== PROVIDED TEXT

Living In Adultery - Not A Bar To Seek Maintenance ?

Adab Singh Kapoor

21 April 2020 4:35 AM GMT

  • Living In Adultery - Not A Bar To Seek Maintenance ?

    Man, whether in the role of a son, a father or a husband, has a socially embedded duty to provide for the well-being – physical as well as financial - of his elderly parents, children and wife. This duty cast upon men is a consequence of the entrenched societal belief and mindset which has prevailed over the world, and especially in India, that the husband is the bread-earner of...

    Man, whether in the role of a son, a father or a husband, has a socially embedded duty to provide for the well-being – physical as well as financial - of his elderly parents, children and wife. This duty cast upon men is a consequence of the entrenched societal belief and mindset which has prevailed over the world, and especially in India, that the husband is the bread-earner of the family, whereas the duty of the wife is limited to taking care of the household. It is, perhaps, because of this social system that women have often been considered to be the inferior gender, as they were never afforded an equal opportunity to be educationally qualified – a privilege afforded only to men.

    In order to negate the above-mentioned societal perceptions, the laws in India have been framed in such a manner that they specifically envisage the betterment of women under the wider ambit of 'social justice'. The makers of our Constitution have gone a step ahead to ensure 'social justice' for women by allowing the State to make any special provision for women and children, despite the mandate of Article 15 of the Constitution of India which stipulates that the State shall not discriminate against any citizen on grounds only of religion, race, caste, sex, place of birth or any of them. The reason for such an exemption is the prejudice that women have been constrained to endure historically.

====

YOUR TASK
Using the article on adultery and maintenance above, explain in one to three sentences why the Constitution's makers allowed the State to make special provision for women and children despite the mandate of Article 15.

== INFORMATION SUPPLIED

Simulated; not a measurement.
{"formula": "Ca2Ga3Al", "space_group": "Fmmm", "property": "electric field gradients and quadrupole couplings", "method": {"name": "r²SCAN", "program": "dft", "known_error": "In our tests on 74 crystals, 83 quadrupole couplings of various elements lay typically 10% from the measured ones, and within 25% four times in five, though small ones can be far off."}, "notes": ["The gradients are for atoms at rest. Vzz is the tensor's principal value of largest size. A coupling is the size of eQVzz/h, for the isotope's tabulated quadrupole moment Q (Stone, IAEA, INDC(NDS)-0833, 2021). A site's number counts its element's sites in the structure's order."], "caution": "Some of these results are doubtful; see the notes after them.", "values": {"sites": {"Ca1": {"Vzz_1e21_V_per_m2": 0.21, "asymmetry": 0.68, "isotope": "43Ca", "quadrupole_coupling_size_MHz": 0.206, "highest_NQR_line_MHz": 0.042}, "Ca2": {"Vzz_1e21_V_per_m2": -0.16, "asymmetry": 0.5, "isotope": "43Ca", "quadrupole_coupling_size_MHz": 0.154, "highest_NQR_line_MHz": 0.032}, "Ga1": {"Vzz_1e21_V_per_m2": 6.52, "asymmetry": 0.31, "isotope": "69Ga", "quadrupole_coupling_size_MHz": 27.0, "highest_NQR_line_MHz": 13.7}, "Ga2": {"Vzz_1e21_V_per_m2": 6.29, "asymmetry": 0.34, "isotope": "69Ga", "quadrupole_coupling_size_MHz": 26.0, "highest_NQR_line_MHz": 13.2}, "Al": {"Vzz_1e21_V_per_m2": 2.18, "asymmetry": 0.06, "Vzz_axis": "along a", "isotope": "27Al", "quadrupole_coupling_size_MHz": 7.73, "highest_NQR_line_MHz": 2.32}}}, "structure": {"cell": {"a": 8.718, "b": 8.595, "c": 14.867}, "sites": [["Ca", "8f", 0.25, 0.25, 0.25], ["Ca", "8g", 0.2462, 0, 0], ["Ga", "8i", 0, 0, 0.1658], ["Ga", "16m", 0, 0.2511, 0.4172], ["Al", "8i", 0, 0, 0.3338]], "relaxed_in": "r²SCAN", "starting_structure": "a calculated one from the Alexandria database"}, "ground_state": {"method": "r²SCAN", "program": "dft", "energy_above_hull_meV_per_atom": 36, "magnetic_order": "none"}, "notes_on_the_results": {"notes": ["At Al, a coarser mesh of k-points changes the gradient by 6%.", "By Löwdin's projections, Al's p orbital along the axis of Vzz holds 0.80 electrons, and the two across it 0.77 each on average. These counts move charge from anions to cations, so they compare only between sites with like neighbours, and to about 0.03 electron. In our tests an imbalance of under 0.2 electron followed the gradient poorly.", "At Ca1, Ca2, Ga1 and Ga2, a coarser mesh of k-points may change the gradient by up to a quarter, or by 0.04 × 10²¹ V/m² where it is small.", "The remaining notes are on the crystal's structure and ground state.", "Another structure of this formula, one from Alexandria in space group Cm, lies 18 meV per atom below the crystal."]}, "run_times": {"this_property": ["r²SCAN single point with electric field gradients, 2 runs (12 atoms): 10 s (360 k-points) and 20 s (720 k-points) on 16 vCPUs.", "r²SCAN single point (12 atoms, 360 k-points): 18 s on 16 vCPUs (Intel Xeon).", "Together these used 13 vCPU-minutes."]}}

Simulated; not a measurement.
{"formula": "Li3RhH4", "space_group": "Cmcm", "property": "effective masses", "method": {"name": "r²SCAN without spin–orbit coupling or phonons, as the bare bands' conductivity masses, averaged over each edge's carriers at 300 K", "program": "The DFT code and BoltzTraP2 26.3.1", "known_error": "We have no test on the edges of a gap that may lie between d levels, whose masses depend strongly on the functional."}, "notes": ["A carrier's mass is the harmonic mean over directions.", "The distance to the next band is the least at one k-point, among the states within 0.1 eV of the edge.", "Coordinates of k are in the reciprocal axes of the conventional cell."], "caution": "Some of these results are doubtful; see the notes after them.", "structure": {"cell": {"a": 3.743, "b": 8.901, "c": 8.793}, "sites": [["Li", "4c", 0, 0.0099, 0.25], ["Li", "8f", 0, 0.3373, 0.0699], ["Rh", "4c", 0, 0.7015, 0.25], ["H", "8f", 0, 0.1691, 0.6132], ["H", "8f", 0, 0.4362, 0.6232]], "relaxed_in": "r²SCAN", "starting_structure": "a calculated one from the Materials Project"}, "values": {"electron_mass_mₑ": 0.25, "electron_masses_by_direction_mₑ": {"along a": 0.099, "along b": 0.81, "along c": 1.4}, "electron_density_of_states_mass_mₑ": 0.72, "effective_density_of_conduction_states_at_300_K_per_cm3": 1.5e+19, "conduction_bottom_at": "near k = (0.56, 0, 0)", "distance_to_the_next_conduction_band_eV": 0.32, "hole_mass_mₑ": 0.45, "hole_masses_by_direction_mₑ": {"along a": 0.15, "along c": 10, "along b": 22}, "hole_density_of_states_mass_mₑ": 5.2, "effective_density_of_valence_states_at_300_K_per_cm3": 2.9e+20, "valence_top_at": "near k = (0.5, 0.09, 0.07)", "distance_to_the_next_valence_band_eV": 0.0}, "ground_state": {"method": "r²SCAN", "program": "dft", "energy_above_hull_meV_per_atom": 0, "magnetic_order": "none"}, "notes_on_the_results": {"notes": ["The gap of these bands, 0.54 eV, is well under HSE06's with spin–orbit coupling, 1.00, but HSE06 can overstate the gaps of such compounds, so either may be the nearer.", "The remaining notes are on the crystal's structure and ground state.", "At its size, the gap in r²SCAN is typically 20 to 40% too narrow, by our tests, and can be under half the real one."]}, "run_times": {"this_property": ["r²SCAN single point with band energies, 6 runs (16 atoms, 180 k-points): from 6 s (bands at 78 k-points) to 8 s (bands at 246 k-points) on 16 vCPUs (AMD EPYC), summing to 39 s.", "r²SCAN single point with band energies (16 atoms, 180 k-points, bands at 2 k-points): 7 s on 4 vCPUs (AMD EPYC).", "BoltzTraP2, band interpolation and Boltzmann transport (16 atoms, 4 bands, 724 irreducible k-points): 30 s on 4 vCPUs (AMD EPYC).", "Together these used 13 vCPU-minutes."]}}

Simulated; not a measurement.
{"formula": "Sr4ScMoO8", "space_group": "P2/m", "property": "band gap", "method": {"name": "HSE06, without phonons or spin–orbit coupling", "program": "dft", "known_error": "In our one test on a magnet of a 4d or 5d metal HSE06's gap was about 2 eV wider than the measured one, and in 44 magnetic insulators of 3d metals it missed by 0.7 eV on average."}, "notes": ["Those differ slightly, which adds to the error of any difference between the runs, and can by itself fail a check.", "Whether the gap is direct is judged in the zone of the magnetic cell, which is twice as large as the crystal's primitive cell and folds its bands.", "An atomic sphere holds only a third to three quarters of a 4d or 5d ion's spin.", "The remaining notes are on the crystal's structure and ground state.", "The gap in r²SCAN+U may be too narrow, but a U on Mo or W can also open a gap in a crystal that is really a metal.", "r²SCAN+U can choose the wrong magnetic order, or give one to a crystal that really has none.", "A U can give moments to a compound with one d electron that really has none, as it does the metal SrVO₃, and VO₂, whose ions really pair.", "With a U, an order of the d orbitals can distort a crystal far more than it really does."], "caution": "Some of these results are doubtful; see the notes after them.", "structure": {"cell": {"a": 5.594, "b": 5.672, "c": 6.946, "beta": 113.46}, "sites": [["Sr", "2m", 0.3542, 0, 0.7046], ["Sr", "2n", 0.1491, 0.5, 0.2939], ["Sc", "1a", 0, 0, 0], ["Mo", "1e", 0.5, 0.5, 0], ["O", "2m", 0.1695, 0, 0.3297], ["O", "2n", 0.3419, 0.5, 0.6805], ["O", "4o", 0.2574, 0.2566, 0.9963]], "relaxed_in": "r²SCAN+U (U = 2.7 eV on Mo)", "starting_structure": "a guess, made by putting other elements into another crystal's structure, and relaxing or resizing it with learned potentials"}, "values": {"band_gap_eV": 1.07, "gap_type": "indirect", "least_direct_gap_eV": 1.13, "sizes_of_the_largest_moments_within_atomic_spheres_μB": {"Mo": 0.5}}, "ground_state": {"method": "r²SCAN+U", "program": "dft", "energy_above_hull_meV_per_atom": 7, "band_gap_eV": 0.76, "magnetic_order": "antiferromagnetic", "kind_of_order_is_decided_in_this_method": false}, "notes_on_the_results": {"notes": ["HSE06 can hold up moments and open a false gap in a compound of a 4d or 5d metal that is really a metal, as many ruthenates and molybdates are.", "The remaining notes are on the crystal's structure and ground state.", "The crystal's structure is within 0.1 Å of space group Cmmm.", "The crystal's relaxation began in space group Cmmm with 14 atoms in the primitive cell, and didn't keep that symmetry.", "The magnetic order is undecided, since the lowest states are too close to rank with confidence.", "The gap depends on the order: in r²SCAN+U and on the same k-points, another state, with a net moment of 1.0 μB per formula unit, has a gap that is 0.11 eV narrower."]}, "run_times": {"this_property": ["HSE06 single point with band energies (28 atoms, 18 k-points, bands at 7 k-points, spin-polarised): 94 s on 16 vCPUs (AMD EPYC).", "PBEsol+U single point, 2 runs (28 atoms, 8 k-points, spin-polarised): 14 to 16 s each on 4 vCPUs (AMD EPYC).", "PBEsol+U search for the lowest filling of the orbitals (28 atoms, 8 k-points, spin-polarised, light settings): 99 s on 4 vCPUs (AMD EPYC).", "HSE06 single point with band energies (28 atoms, 18 k-points, bands at 7 k-points, spin-polarised): 8.3 min on 16 vCPUs (AMD EPYC).", "Together these used 2.8 vCPU-hours."]}}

====

WRITTEN REPLY
The makers of the Constitution allowed this in order to ensure "social justice" for women, even though Article 15 stipulates that the State shall not discriminate against any citizen on grounds only of religion, race, caste, sex, place of birth or any of them. The reason given for the exemption is the prejudice that women have been constrained to endure historically.